Buddhism posits that all actions start with the mind, whether consciously or not. However, by bringing some control to our physical actions, we are forced to look at our minds and start to take notice of the noise that is always channeling through them. If this is done with commitment, our minds start to become quiet and so lay the ground for our formal meditation sessions. In essence we have put some boundaries on our actions for greater benefits and contentment later on.
Collective genius in the big picture
My intent here is not to stifle the amazing ingenuity within humanity or a given person. Ingenuity is exactly what the Transition Movement seeks to tap — our collective genius. Transition encourages us to vision together and build resilient communities for now and the future.
Even so, I am calling into question the lack of boundaries when ecological integrity and future generations are not factored in.

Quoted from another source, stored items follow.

DFT results

Task: estimate the r²SCAN+rVV10 result for Ag₅Mg₅Sr₂ (Pmmm).
Answer: theoretical density 5.00 g cm⁻³, signed distance to the hull of all other phases (positive above) 23 meV/atom, cohesive energy Ec 2.58 eV atom⁻¹ and D(EF) 0.48 per eV per atom

Q: What does r²SCAN+rVV10 give for ZnLi₂GeTeS₃ (P1)?
A: The theoretical density is 3.58 g cm⁻³, the signed distance to the hull of all other phases (positive above) is 31 meV/atom and the cohesive energy Ec is 3.49 eV atom⁻¹.

Q: What does r²SCAN give for GaNi₃ (Pm3̄m)?
A: The theoretical density is 9.21 g cm⁻³, the signed distance to the hull of all other phases (positive above) is -23 meV/atom, the cohesive energy Ec is 4.48 eV atom⁻¹ and the D(EF) is 0.52 per eV per atom.

Task: estimate the r²SCAN result for Sr16ErSc15O40 (Cm).
Answer: theoretical density 4.56 g cm⁻³ and signed distance to the hull of all other phases (positive above) 76 meV/atom

Q: What does r²SCAN give for Ni₆NbZr (Pmm2)?
A: The theoretical density is 8.94 g cm⁻³, the signed distance to the hull of all other phases (positive above) is 29 meV/atom, the cohesive energy Ec is 5.34 eV atom⁻¹ and the D(EF) is 0.57 per eV per atom.

Q: What does r²SCAN give for SiP₂O₇ (silicon pyrophosphate) (P6₃/m)?
A: The theoretical density is 2.89 g cm⁻³, the signed distance to the hull of all other phases (positive above) is 6 meV/atom and the cohesive energy Ec is 5.63 eV atom⁻¹.
In experiments on SiP2O7 (AIII, monoclinic, P21/c), the density is 3.046 g/cm³ (single crystal, X-ray density, X-ray diffraction).

Q: What does r²SCAN give for Pd₅ScP (P4/mmm)?
A: The theoretical density is 9.40 g cm⁻³, the cohesive energy Ec is 4.79 eV atom⁻¹ and the D(EF) is 0.246 per eV per atom.

Q: What does r²SCAN give for Fe7Ti5O18 (P1)?
A: The theoretical density is 4.94 g cm⁻³, the signed distance to the hull of all other phases (positive above) is 24 meV/atom and the cohesive energy Ec is 5.98 eV atom⁻¹.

When a MgCr₄Pd₅Pt₂(001) slab (P4/mmm) is calculated with RPBE, the adsorption energy of O by RPBE is 0.44 eV, the adsorption energy of CO by RPBE is -1.08 eV and the adsorption energy of O less that of CO by RPBE is 1.52 eV. We ran r²SCAN on DyOF (F4̄3m) and found that its energy of formation is -4.21 eV/atom. When Li₄SrSb₂ (R3̄m) is calculated with HSE06+D3, the theoretical band gap is 1.06 eV. When AgCuAl₂Te₄ (I4̄) is calculated with r²SCAN, the bulk modulus is 52 GPa. When Sc₃Ti₃N₅ (C2/m) is calculated with r²SCAN, the shear modulus is 137 GPa and the Young's modulus is 337 GPa. We ran r2SCAN+D4 on GeSe (Pnnm) and found that its net moment is 0.00 μB/atom. We ran HSEsol on PbMg3Cd4Zn8Se16 (P-4m2) and found that its theoretical band gap is 1.03 eV. When Pt3Au (P4/mmm) is calculated with r²SCAN, the volume is 15.8 Å³/atom. We ran r²SCAN on a neutral aluminum vacancy in ordered AlSe₀.₅S₀.₅ (R3m) (Al-rich) and found that its defect formation energy is 2.82 eV. When Ga₄Nb₃O₁₄ (P1̄) is calculated with r²SCAN, the shear modulus is 72 GPa and the Young's modulus is 187 GPa. When LaRu₂Si₂ (I4/mmm) is calculated with r²SCAN, the root-mean-square Fermi velocity is 5.73 10⁵ m/s, the plasma frequency along a is 3.37 eV, the plasma frequency along b is 3.37 eV and the plasma frequency along c is 5.50 eV. When Cs₂PbC₁₄Bi₆ (Pm) is calculated with r2SCAN+rVV10, the mean surface energy of the equilibrium shape is 0.43 J/m², the share of the equilibrium shape on its main form of face is 73 %, the flatness of the equilibrium shape is 6.68, the elongation of the equilibrium shape is 1.04, the sphericity of the equilibrium shape is 0.55 and the formation energy of a 5 nm particle is 0.078 eV per atom.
Simulation summary

Sc2AuIn in #123, at 1 GPa | BLYP (remark: doubtful) | mean Fermi velocity: 3.145 10⁵ m/s
Li2PbGeSe4 in I-42m | PBEsol | hole mass (harmonic mean over directions): 0.495 m_e | shear modulus (Hill average): 17.51 GPa | Young's modulus (Hill average): 45.81 GPa | elastic constant C11: 71.11 GPa | elastic constant C12: 27.87 GPa | elastic constant C13: 30.06 GPa
Lu3FeSb in Pm-3m | PBEsol | density: 9.776 g/cm³ | lattice constant a: 4.923 Å | mean distance from the Lu site to its first shell of neighbours: 2.462 Å
CdIn2Te2Se2 in #5 | PET-OMAD-S (machine-learned potential) | volume: 31 Å³ per atom
Mg5ZnO6 in #123, at 1.5 GPa | mBJ | calculated smallest direct gap: 5.958 eV
Sn3TiS2Se3 in #156 | HSE06 | density of states within about 0.2 eV of the Fermi level: 0.179 states/eV per atom
LiHfIrPb in #216 | PBEsol | bulk modulus: 143 GPa
CsPbInCl6 in #149, -2.4% uniaxial strain along [11-20], other dimensions held | HSE06 | calculated smallest direct gap: 4.777 eV | energy relative to the unstrained cell: 1.640 meV/atom | uniaxial stress, positive in tension: -0.584 GPa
Crystal & Space group & System & expt. & Method & Remark & Result \\
\hline
Al$_{4}$PAs$_{3}$ & No. 156 & (11$\bar{2}$0) facet, 6.0 Å film & - & r2SCAN & - & calculated smallest direct gap 1.479 eV \\
ZrTiSi$_{2}$O$_{8}$ & No. 82 & - & - & HSEsol & - & calculated band gap 4.0 eV \\
Ti$_{4}$Co$_{7}$Ge$_{6}$ & No. 229 & neutral H at an interstitial site (H$_{i}$), 34-atom cell & - & LDA & doubtful: the average over energy may be far from the value at the Fermi level itself, and can even change the other way & density of states within about 0.4 eV of the Fermi level 0.807 states/eV per atom \\
Ba$_{3}$CaAu & No. 221 & neutral interstitial Ba (Ba$_{i}$), 35-atom cell & - & HSE06 & doubtful: a label or description may not fit the structure that was computed & density of states within about 0.4 eV of the Fermi level 1.044 states/eV per atom \\
SrGa2S4 & Cccm & K substituting for Sr, 1 in 4 & undoped SrGa2S4 (orthorhombic, Fddd): band gap = 4.4 eV & r2SCAN & - & calculated widest gap near the Fermi level 3.107 eV; calculated gap between filled and empty levels 0.000 eV \\
SrTcO$_{3}$ & No. 12 & (100) facet, 12.2 Å film & - & PBEsol+DMFT & - & largest lasting moment of a d shell in the paramagnet 0.052 μB; largest instantaneous moment of a d shell 1.689 μB \\
In$_{7}$N$_{3}$P$_{3}$As & No. 8 & - & - & r2SCAN & - & density of states within about 0.4 eV of the Fermi level 0.035 states/eV per atom \\
YSc4Pd5 & P4/mmm & (110) surface, 9.4 Å film & - & r2SCAN & - & work function 3.4 eV \\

Computed values

With r2SCAN on r2SCAN+rVV10 geometries, we obtain for reacted SiH2Cl2 (split into ClH2Si (on Ti) and Cl (on Ti)) on clean TiN(100) surface (adsorbed at a surface density of 0.86 × 10¹⁴ per cm²) (remark: other products may be lower) a work function with the adsorbate of 4.26 eV.

Calculations on the adsorbed product of the step InMe3 → InMe2* + Me* on clean Ru(0001) (adsorbed at a surface density of 0.99 × 10¹⁴ per cm²) with r2SCAN on r2SCAN+rVV10 geometries (remark: the product may have lower forms) yield a work function with the adsorbate of 4.55 eV.

With r2SCAN on r2SCAN+rVV10 geometries, we obtain for intact adsorbed HNMe2 on clean RuAl(110) surface (adsorbed at a surface density of 1.00 × 10¹⁴ per cm²) a work function with the adsorbate of 3.79 eV.

With r2SCAN on r2SCAN+rVV10 geometries, we obtain for the adsorbed product of the step SiH2Cl* → SiH2* + Cl* (earlier: SiH2Cl2 dissociates at its bond to Cl) on clean Ir(111) (adsorbed at a surface density of 0.98 × 10¹⁴ per cm²) (remark: one H had left the Si atom beforehand, which the equation doesn't show; the product may have lower forms) a work function with the adsorbate of 4.92 eV.

With r2SCAN on r2SCAN+rVV10 geometries, we obtain for intact adsorbed CO2 on clean Mo(110) (adsorbed at a surface density of 0.89 × 10¹⁴ per cm²) (remark: at best metastable, as a reacted form is lower) a work function with the adsorbate of 4.85 eV.

Calculations on intact adsorbed Hf(OMe)4 on clean W(110) (adsorbed at a surface density of 0.88 × 10¹⁴ per cm²) with r2SCAN on r2SCAN+rVV10 geometries yield a work function with the adsorbate of 3.74 eV.

Calculations on intact adsorbed HCOOH on clean Rh(111) (adsorbed at a surface density of 1.01 × 10¹⁴ per cm²) with r2SCAN on r2SCAN+rVV10 geometries (remark: at best metastable, as a reacted form is lower) yield a work function with the adsorbate of 4.50 eV.

Calculations on intact adsorbed NO2 on clean Cu(111) (adsorbed at a surface density of 1.14 × 10¹⁴ per cm²) with r2SCAN on r2SCAN+rVV10 geometries yield a work function with the adsorbate of 5.30 eV.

The creation of such boundaries suggests that what we regard as innovation today must change going forward. At the same time, new breakthroughs will fit into an emerging, more holistic paradigm, meaning future innovation will still happen, they’ll simply be appropriate to a larger view of reality.
Realizing our potential
Those who already prescribe to a Permaculture view, aspire to follow Permaculture’s three principles of earth care, people care and fair share. Follow these and you’ll be guided by deep and profound principles that prod you to ask deeper questions of your actions.
Innovation doesn’t stop there — it only just begins.
As the Transition movement’s co-founder Rob Hopkins asked at the end of the 2011 Transition Network Conference in Liverpool, England, “Has a new, emergent culture which embraces resilience and localization, equity and partnership, even scratched the surface of its potential?” He thought that the answer was a resolute “no.”